My area had primary as yR-y3, and y4-y7. This became an issue when the National Curriculum and Key Stages were introduced and we standardised in line with the majority of the country. In y5, we were told that we would leave at the end of y6 and form a double intake with y7.
Our secondary school had a couple of years notice to recruit staff and expand with a mass of temporary huts to accomodate an additional year group (and also a growing roll from 6 form intake through 7 to 8)
As it happened I moved areas, was 6 weeks away frim completing infant school in y2 and was mentally ready for juniors then found myself in y3 still in juniors. Then never did a final year of juniors as the usual y7 opportunities like the residential or prefect places weren't opened up to us. I remember some years later, my beloved form tutor saying that prior to us starting, not only were we a year younger, we also didn't have some of those developmental experiences, and different schools prepared us differently. Our head teacher decided to teach us French a year earlier to prepare us, but that was largely repeated in y7 because not all schools had.

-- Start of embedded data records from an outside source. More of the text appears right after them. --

N 10.722 8.506 15.198
O 3.349 2.075 15.322
O 3.464 7.045 15.31
O 8.532 9.669 15.303
O 8.955 4.531 15.352
O 5.131 4.26 15.458
O 9.963 1.159 15.638
O 4.562 9.114 15.598
O 7.782 6.602 16.023

A slab (N48O8Ta48), relaxed in rev-vdW-DF2 with the first 56 atoms held:
104
Lattice="10.7408 0 0 0 10.4199 0 0 0 25" pbc="T T F"
N 3.712 1.023 6
N 9.083 3.628 6
N 3.712 6.233 6
N 9.083 8.838 6
Ta 5.541 0 6.553
Ta 0.17 2.605 6.553
Ta 5.541 5.21 6.553
Ta 0.17 7.815 6.553
Ta 2.224 0 6.961
N 7.594 0.559 6.961
Ta 7.594 2.605 6.961
N 2.224 3.164 6.961
Ta 2.224 5.21 6.961
N 7.594 5.769 6.961
Ta 7.594 7.815 6.961
N 2.224 8.374 6.961
Ta 9.648 0 7.369
Ta 4.277 2.605 7.369
Ta 9.648 5.21 7.369
Ta 4.277 7.815 7.369
N 0.735 1.023 7.922
N 6.106 3.628 7.922
N 0.735 6.233 7.922
N 6.106 8.838 7.922
N 5.292 1.023 8.447
N 10.662 3.628 8.447
N 5.292 6.233 8.447
N 10.662 8.838 8.447
Ta 7.12 0 9
Ta 1.75 2.605 9
Ta 7.12 5.21 9
Ta 1.75 7.815 9
Ta 3.803 0 9.408
N 9.174 0.559 9.408
Ta 9.174 2.605 9.408
N 3.803 3.164 9.408
Ta 3.803 5.21 9.408
N 9.174 5.769 9.408
Ta 9.174 7.815 9.408
N 3.803 8.374 9.408
Ta 0.486 0 9.816
Ta 5.857 2.605 9.816
Ta 0.486 5.21 9.816
Ta 5.857 7.815 9.816
N 2.315 1.023 10.369
N 7.685 3.628 10.369
N 2.315 6.233 10.369
N 7.685 8.838 10.369
N 6.872 1.023 10.894
N 1.501 3.628 10.894
N 6.872 6.233 10.894
N 1.501 8.838 10.894
Ta 8.7 0 11.447
Ta 3.33 2.605 11.447
Ta 8.7 5.21 11.447
Ta 3.33 7.815 11.447
Ta 0.015 2.596 11.833
Ta 10.713 7.857 11.79
N 5.365 8.393 11.843
Ta 5.362 0.012 11.865
N 10.733 0.547 11.858
N 5.381 3.139 11.89
Ta 5.401 5.186 11.859
N 0.028 5.829 11.885
Ta 2.135 5.188 12.2
Ta 7.452 7.836 12.236
Ta 7.433 2.618 12.283
Ta 2.03 10.402 12.293
N 9.297 3.662 12.781
N 3.932 6.207 12.79
N 9.3 8.868 12.8
N 3.844 0.989 12.86
N 8.406 1.057 13.349
N 3.072 3.589 13.312
N 8.435 6.265 13.373
N 2.92 8.683 13.418
Ta 4.935 7.769 13.92
Ta 10.188 0.108 14.027
Ta 4.935 2.54 14
Ta 10.468 5.32 14.038
N 1.741 5.865 14.031
Ta 1.528 2.573 14.14
N 6.842 8.452 14.119
N 1.489 0.598 14.226
Ta 6.821 0.017 14.278
N 6.936 3.158 14.318
Ta 6.96 5.216 14.446
Ta 9.136 2.794 14.674
Ta 3.614 5.194 14.847
Ta 3.518 10.196 14.778
Ta 8.662 7.712 14.929
N 5.272 0.853 15.136
N 0.268 3.688 15.056
N 5.317 6.119 15.086
N 10.573 7.12 15.176
Ta 1.752 7.57 15.198
O 8.799 4.632 15.298
O 8.835 9.615 15.298
O 9.864 1.325 15.605
O 4.189 3.515 15.608
O 4.488 8.693 15.564
O 2.09 9.282 15.94
O 7.655 6.665 15.996
O 2.761 6.347 16.255

A slab (N48O8Ta48), relaxed in rev-vdW-DF2 with the first 56 atoms held:
104
Lattice="10.7408 0 0 0 10.4199 0 0 0 25" pbc="T T F"
N 3.712 1.023 6
N 9.083 3.628 6
N 3.712 6.233 6
N 9.083 8.838 6
Ta 5.541 0 6.553
Ta 0.17 2.605 6.553
Ta 5.541 5.21 6.553
Ta 0.17 7.815 6.553
Ta 2.224 0 6.961
N 7.594 0.559 6.961
Ta 7.594 2.605 6.961
N 2.224 3.164 6.961
Ta 2.224 5.21 6.961
N 7.594 5.769 6.961
Ta 7.594 7.815 6.961
N 2.224 8.374 6.961
Ta 9.648 0 7.369
Ta 4.277 2.605 7.369
Ta 9.648 5.21 7.369
Ta 4.277 7.815 7.369
N 0.735 1.023 7.922
N 6.106 3.628 7.922
N 0.735 6.233 7.922
N 6.106 8.838 7.922
N 5.292 1.023 8.447
N 10.662 3.628 8.447
N 5.292 6.233 8.447
N 10.662 8.838 8.447
Ta 7.12 0 9
Ta 1.75 2.605 9
Ta 7.12 5.21 9
Ta 1.75 7.815 9
Ta 3.803 0 9.408
N 9.174 0.559 9.408
Ta 9.174 2.605 9.408
N 3.803 3.164 9.408
Ta 3.803 5.21 9.408
N 9.174 5.769 9.408
Ta 9.174 7.815 9.408
N 3.803 8.374 9.408
Ta 0.486 0 9.816
Ta 5.857 2.605 9.816
Ta 0.486 5.21 9.816
Ta 5.857 7.815 9.816
N 2.315 1.023 10.369
N 7.685 3.628 10.369
N 2.315 6.233 10.369
N 7.685 8.838 10.369
N 6.872 1.023 10.894
N 1.501 3.628 10.894
N 6.872 6.233 10.894
N 1.501 8.838 10.894
Ta 8.7 0 11.447
Ta 3.33 2.605 11.447
Ta 8.7 5.21 11.447
Ta 3.33 7.815 11.447
Ta 0.013 2.584 11.835
Ta 5.383 5.189 11.835
Ta 0.013 7.794 11.835
Ta 5.383 10.399 11.835
N -0.001 0.544 11.863
N 5.37 3.149 11.863
N -0.001 5.755 11.863
N 5.37 8.36 11.863
Ta 2.057 0.003 12.256
Ta 7.428 2.608 12.256
Ta 2.057 5.214 12.256
Ta 7.428 7.819 12.256
N 3.92 1.034 12.787
N 9.29 3.638 12.786
N 3.92 6.243 12.786
N 9.29 8.848 12.787
N 8.433 1.052 13.333
N 3.063 3.657 13.333
N 8.433 6.262 13.333
N 3.063 8.867 13.333
Ta 10.309 0.035 14.068
Ta 4.938 2.64 14.068
Ta 10.308 5.245 14.069
Ta 4.938 7.85 14.068
N 1.567 0.514 14.205
N 6.937 3.119 14.205
N 1.566 5.725 14.205
N 6.937 8.33 14.204
Ta 1.578 2.539 14.264
Ta 6.947 5.145 14.264
Ta 1.577 7.75 14.264
Ta 6.947 10.355 14.264
Ta 3.737 0.092 14.681
Ta 9.107 2.696 14.68
Ta 3.737 5.301 14.681
Ta 9.106 7.907 14.681
N 5.545 1.004 15.068
N 0.176 3.608 15.066
N 5.546 6.213 15.067
N 0.175 8.818 15.067
O 3.219 1.931 15.31
O 8.591 4.536 15.309
O 3.22 7.141 15.309
O 8.59 9.746 15.31
O 9.95 1.28 15.602
O 4.579 3.885 15.603
O 9.948 6.49 15.602
O 4.579 9.095 15.603

A slab (N48O12Ta48), relaxed in rev-vdW-DF2 with the first 56 atoms held:
108
Lattice="10.7408 0 0 0 10.4199 0 0 0 25" pbc="T T F"
N 3.712 1.023 6
N 9.083 3.628 6
N 3.712 6.233 6
N 9.083 8.838 6
Ta 5.541 0 6.553
Ta 0.17 2.605 6.553
Ta 5.541 5.21 6.553
Ta 0.17 7.815 6.553
Ta 2.224 0 6.961
N 7.594 0.559 6.961
Ta 7.594 2.605 6.961
N 2.224 3.164 6.961
Ta 2.224 5.21 6.961
N 7.594 5.769 6.961
Ta 7.594 7.815 6.961
N 2.224 8.374 6.961
Ta 9.648 0 7.369
Ta 4.277 2.605 7.369
Ta 9.648 5.21 7.369
Ta 4.277 7.815 7.369
N 0.735 1.023 7.922
N 6.106 3.628 7.922
N 0.735 6.233 7.922
N 6.106 8.838 7.922
N 5.292 1.023 8.447
N 10.662 3.628 8.447
N 5.292 6.233 8.447
N 10.662 8.838 8.447
Ta 7.12 0 9
Ta 1.75 2.605 9
Ta 7.12 5.21 9
Ta 1.75 7.815 9
Ta 3.803 0 9.408
N 9.174 0.559 9.408
Ta 9.174 2.605 9.408
N 3.803 3.164 9.408
Ta 3.803 5.21 9.408
N 9.174 5.769 9.408
Ta 9.174 7.815 9.408
N 3.803 8.374 9.408
Ta 0.486 0 9.816
Ta 5.857 2.605 9.816
Ta 0.486 5.21 9.816
Ta 5.857 7.815 9.816
N 2.315 1.023 10.369
N 7.685 3.628 10.369
N 2.315 6.233 10.369
N 7.685 8.838 10.369
N 6.872 1.023 10.894
N 1.501 3.628 10.894
N 6.872 6.233 10.894
N 1.501 8.838 10.894
Ta 8.7 0 11.447
Ta 3.33 2.605 11.447
Ta 8.7 5.21 11.447
Ta 3.33 7.815 11.447
N 5.38 3.19 11.833
Ta 5.349 5.223 11.755
Ta 5.382 10.408 11.84
N 0.021 0.607 11.859
Ta 10.731 2.627 11.932
N 0.035 5.707 11.889
Ta 0.02 7.782 11.863
N 5.378 8.371 11.871
Ta 7.427 2.608 12.246
Ta 2.165 5.222 12.243
Ta 2.083 10.401 12.227
Ta 7.462 7.85 12.267
N 9.137 3.67 12.741
N 3.945 6.253 12.742
N 3.896 0.991 12.802
N 9.286 8.846 12.771
N 8.444 1.001 13.341
N 3.126 3.541 13.355
N 8.425 6.227 13.367
N 3.004 8.772 13.381
Ta 5.016 2.535 13.924
N 1.589 0.687 14.046
N 0.249 3.077 14.041
Ta 10.218 5.096 13.992
Ta 4.858 7.744 14.042
N 6.899 3.278 14.169
N 1.528 5.62 14.181
Ta 1.466 7.683 14.201
N 6.791 8.375 14.188
Ta 10.374 10.04 14.168
Ta 6.958 10.417 14.426
Ta 8.781 2.432 14.813
Ta 3.549 0.009 14.884
Ta 8.558 7.479 14.991
N 5.291 0.95 15.06
Ta 2.967 4.513 15.058
N 5.31 6.307 15.335
O 10.282 6.594 15.315
N 0.674 8.968 15.316
O 8.754 9.409 15.306
Ta 1.206 1.925 15.468
O 4.79 3.848 15.456
O 8.941 4.28 15.453
O 3.893 6.237 15.538
O 4.257 8.85 15.62
O 10.238 1.152 15.75
Ta 6.742 4.763 15.739
O 7.713 1.302 15.828
O 7.636 6.516 16.24
O 2.73 0.981 16.316
O 1.899 3.603 16.285
O 6.714 4.039 17.301

A slab (N48O12Ta48), relaxed in rev-vdW-DF2 with the first 56 atoms held:
108
Lattice="10.7408 0 0 0 10.4199 0 0 0 25" pbc="T T F"
N 3.712 1.023 6
N 9.083 3.628 6
N 3.712 6.233 6
N 9.083 8.838 6
Ta 5.541 0 6.553
Ta 0.17 2.605 6.553
Ta 5.541 5.21 6.553
Ta 0.17 7.815 6.553
Ta 2.224 0 6.961
N 7.594 0.559 6.961
Ta 7.594 2.605 6.961
N 2.224 3.164 6.961
Ta 2.224 5.21 6.961
N 7.594 5.769 6.961
Ta 7.594 7.815 6.961
N 2.224 8.374 6.961
Ta 9.648 0 7.369
Ta 4.277 2.605 7.369
Ta 9.648 5.21 7.369
Ta 4.277 7.815 7.369
N 0.735 1.023 7.922
N 6.106 3.628 7.922
N 0.735 6.233 7.922
N 6.106 8.838 7.922
N 5.292 1.023 8.447
N 10.662 3.628 8.447
N 5.292 6.233 8.447
N 10.662 8.838 8.447
Ta 7.12 0 9
Ta 1.75 2.605 9
Ta 7.12 5.21 9
Ta 1.75 7.815 9
Ta 3.803 0 9.408
N 9.174 0.559 9.408
Ta 9.174 2.605 9.408
N 3.803 3.164 9.408
Ta 3.803 5.21 9.408
N 9.174 5.769 9.408
Ta 9.174 7.815 9.408
N 3.803 8.374 9.408
Ta 0.486 0 9.816
Ta 5.857 2.605 9.816
Ta 0.486 5.21 9.816
Ta 5.857 7.815 9.816
N 2.315 1.023 10.369
N 7.685 3.628 10.369
N 2.315 6.233 10.369
N 7.685 8.838 10.369
N 6.872 1.023 10.894
N 1.501 3.628 10.894
N 6.872 6.233 10.894
N 1.501 8.838 10.894
Ta 8.7 0 11.447
Ta 3.33 2.605 11.447
Ta 8.7 5.21 11.447
Ta 3.33 7.815 11.447
Ta 5.379 5.209 11.822
Ta 0.006 7.809 11.827
Ta 5.372 10.415 11.831
N 0.032 0.568 11.881
Ta 0.013 2.595 11.885
N 5.395 3.16 11.856
N 0.02 5.751 11.882
N 5.364 8.387 11.879
Ta 7.448 2.602 12.239
Ta 2.163 5.209 12.228
Ta 7.411 7.834 12.265
Ta 2.093 10.399 12.255
N 9.175 3.656 12.713
N 3.884 6.251 12.677
N 3.885 0.992 12.819
N 9.313 8.805 12.829
N 8.521 1.004 13.373
N 3.2 3.613 13.361
N 8.406 6.22 13.36
N 3.008 8.714 13.402
N 0.37 3.052 13.899
Ta 10.32 4.993 13.92
Ta 4.974 2.492 13.973
N 1.582 0.622 14.102
N 1.514 5.518 14.11
Ta 4.818 7.567 14.089
Ta 10.425 10.212 14.067
N 6.922 3.171 14.197
N 6.768 8.399 14.203
Ta 7.013 0.013 14.47
Ta 7.043 5.145 14.459
Ta 1.569 7.581 14.503
N 5.255 5.684 14.803
Ta 8.837 2.413 14.859
Ta 8.602 7.646 14.922
N 5.316 0.781 14.983
Ta 3.298 4.774 15.015
O 10.386 6.766 14.984
Ta 3.494 10.309 14.961
O 8.857 9.506 15.341
O 9.058 4.306 15.361
O 3.169 6.755 15.388
Ta 1.368 2.135 15.458
N 0.594 9.058 15.495
O 4.51 3.337 15.622
O 4.539 8.827 15.577
O 7.77 1.317 15.892
O 10.385 1.427 15.864
O 1.981 9.06 15.885
O 7.692 6.435 15.968
O 1.979 3.832 16.136
O 2.84 1.147 16.266

A slab (N48O12Ta48), relaxed in rev-vdW-DF2 with the first 56 atoms held:
108
Lattice="10.7408 0 0 0 10.4199 0 0 0 25" pbc="T T F"
N 3.712 1.023 6
N 9.083 3.628 6
N 3.712 6.233 6
N 9.083 8.838 6
Ta 5.541 0 6.553
Ta 0.17 2.605 6.553
Ta 5.541 5.21 6.553
Ta 0.17 7.815 6.553
Ta 2.224 0 6.961
N 7.594 0.559 6.961
Ta 7.594 2.605 6.961
N 2.224 3.164 6.961
Ta 2.224 5.21 6.961
N 7.594 5.769 6.961
Ta 7.594 7.815 6.961
N 2.224 8.374 6.961
Ta 9.648 0 7.369
Ta 4.277 2.605 7.369
Ta 9.648 5.21 7.369
Ta 4.277 7.815 7.369
N 0.735 1.023 7.922
N 6.106 3.628 7.922
N 0.735 6.233 7.922
N 6.106 8.838 7.922
N 5.292 1.023 8.447
N 10.662 3.628 8.447
N 5.292 6.233 8.447
N 10.662 8.838 8.447
Ta 7.12 0 9
Ta 1.75 2.605 9
Ta 7.12 5.21 9
Ta 1.75 7.815 9
Ta 3.803 0 9.408
N 9.174 0.559 9.408
Ta 9.174 2.605 9.408
N 3.803 3.164 9.408
Ta 3.803 5.21 9.408
N 9.174 5.769 9.408
Ta 9.174 7.815 9.408
N 3.803 8.374 9.408
Ta 0.486 0 9.816
Ta 5.857 2.605 9.816
Ta 0.486 5.21 9.816
Ta 5.857 7.815 9.816
N 2.315 1.023 10.369
N 7.685 3.628 10.369
N 2.315 6.233 10.369
N 7.685 8.838 10.369
N 6.872 1.023 10.894
N 1.501 3.628 10.894
N 6.872 6.233 10.894
N 1.501 8.838 10.894
Ta 8.7 0 11.447
Ta 3.33 2.605 11.447
Ta 8.7 5.21 11.447
Ta 3.33 7.815 11.447
Ta 0.021 7.794 11.838
Ta 5.376 10.409 11.838
N 0.036 0.564 11.867
Ta 10.734 2.602 11.898
N 5.428 3.155 11.9
Ta 5.41 5.22 11.906
N 0.02 5.738 11.886
N 5.369 8.374 11.864
Ta 2.124 5.208 12.227
Ta 7.436 7.837 12.25
Ta 7.477 2.57 12.265
Ta 2.087 10.399 12.257
N 3.841 6.253 12.639
N 9.164 3.666 12.711
N 9.296 8.808 12.737
N 3.865 0.997 12.812
N 3.184 3.609 13.307
N 8.576 0.969 13.387
N 8.386 6.187 13.357
N 3.075 8.747 13.441
Ta 5.007 2.423 13.945
N 0.302 3.037 13.94
Ta 10.271 5.013 13.931
Ta 4.851 7.482 13.93
Ta 10.429 10.091 14.018
N 1.509 0.662 14.098
N 1.528 5.546 14.149
N 6.962 3.044 14.243
N 6.707 8.339 14.229
N 5.405 5.506 14.386
Ta 1.612 7.573 14.52
Ta 7.031 10.377 14.463
Ta 3.338 0.015 14.896
Ta 8.889 2.325 14.911
Ta 3.389 4.791 14.889
Ta 8.545 7.47 14.905
N 5.243 0.548 14.984
O 10.386 6.756 15.076
O 8.904 9.362 15.236
O 3.421 6.834 15.314
O 9.034 4.274 15.411
Ta 1.333 2.241 15.534
Ta 6.952 4.755 15.513
N 0.663 9.04 15.513
O 4.495 3.291 15.559
O 7.834 1.132 15.893
O 2.112 9.056 15.874
O 2.059 3.894 16.1
O 10.391 1.786 16.216
O 7.659 6.514 16.201
O 2.734 1.137 16.325
O 6.511 4.121 17.059

A slab (N48O12Ta48), relaxed in rev-vdW-DF2 with the first 56 atoms held:
108
Lattice="10.7408 0 0 0 10.4199 0 0 0 25" pbc="T T F"
N 3.712 1.023 6
N 9.083 3.628 6
N 3.712 6.233 6
N 9.083 8.838 6
Ta 5.541 0 6.553
Ta 0.17 2.605 6.553
Ta 5.541 5.21 6.553
Ta 0.17 7.815 6.553
Ta 2.224 0 6.961
N 7.594 0.559 6.961
Ta 7.594 2.605 6.961
N 2.224 3.164 6.961
Ta 2.224 5.21 6.961
N 7.594 5.769 6.961
Ta 7.594 7.815 6.961
N 2.224 8.374 6.961
Ta 9.648 0 7.369
Ta 4.277 2.605 7.369
Ta 9.648 5.21 7.369
Ta 4.277 7.815 7.369
N 0.735 1.023 7.922
N 6.106 3.628 7.922
N 0.735 6.233 7.922
N 6.106 8.838 7.922
N 5.292 1.023 8.447
N 10.662 3.628 8.447
N 5.292 6.233 8.447
N 10.662 8.838 8.447
Ta 7.12 0 9
Ta 1.75 2.605 9
Ta 7.12 5.21 9
Ta 1.75 7.815 9
Ta 3.803 0 9.408
N 9.174 0.559 9.408
Ta 9.174 2.605 9.408
N 3.803 3.164 9.408
Ta 3.803 5.21 9.408
N 9.174 5.769 9.408
Ta 9.174 7.815 9.408
N 3.803 8.374 9.408
Ta 0.486 0 9.816
Ta 5.857 2.605 9.816
Ta 0.486 5.21 9.816
Ta 5.857 7.815 9.816
N 2.315 1.023 10.369
N 7.685 3.628 10.369
N 2.315 6.233 10.369
N 7.685 8.838 10.369
N 6.872 1.023 10.894
N 1.501 3.628 10.894
N 6.872 6.233 10.894
N 1.501 8.838 10.894
Ta 8.7 0 11.447
Ta 3.33 2.605 11.447
Ta 8.7 5.21 11.447
Ta 3.33 7.815 11.447
N 5.392 3.164 11.836
Ta 5.391 5.214 11.823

Repeating a year is logistically unfeasible down the chain (staffing, accommodation)
It's also emotionally and developmentally impractical. Pupils have been mucked about with enough. Also, it's not one neat school year, it's dragged through two year groups with some recovery time in the middle. While I worry about my children who loathe home learning (one with SENs) it's not helpful to hold back and under-stimulate those who carried on progressing.
Adjusting more superflous curriculum requirements, and funding and resourcing support is the more practical answer.
Maybe, particularly for GCSE/ A-Level progression, summer schools could be set up- not extending the term, but externally based with teaching/ college staff opting in to run units with students booking in to specific areas where they have omissions.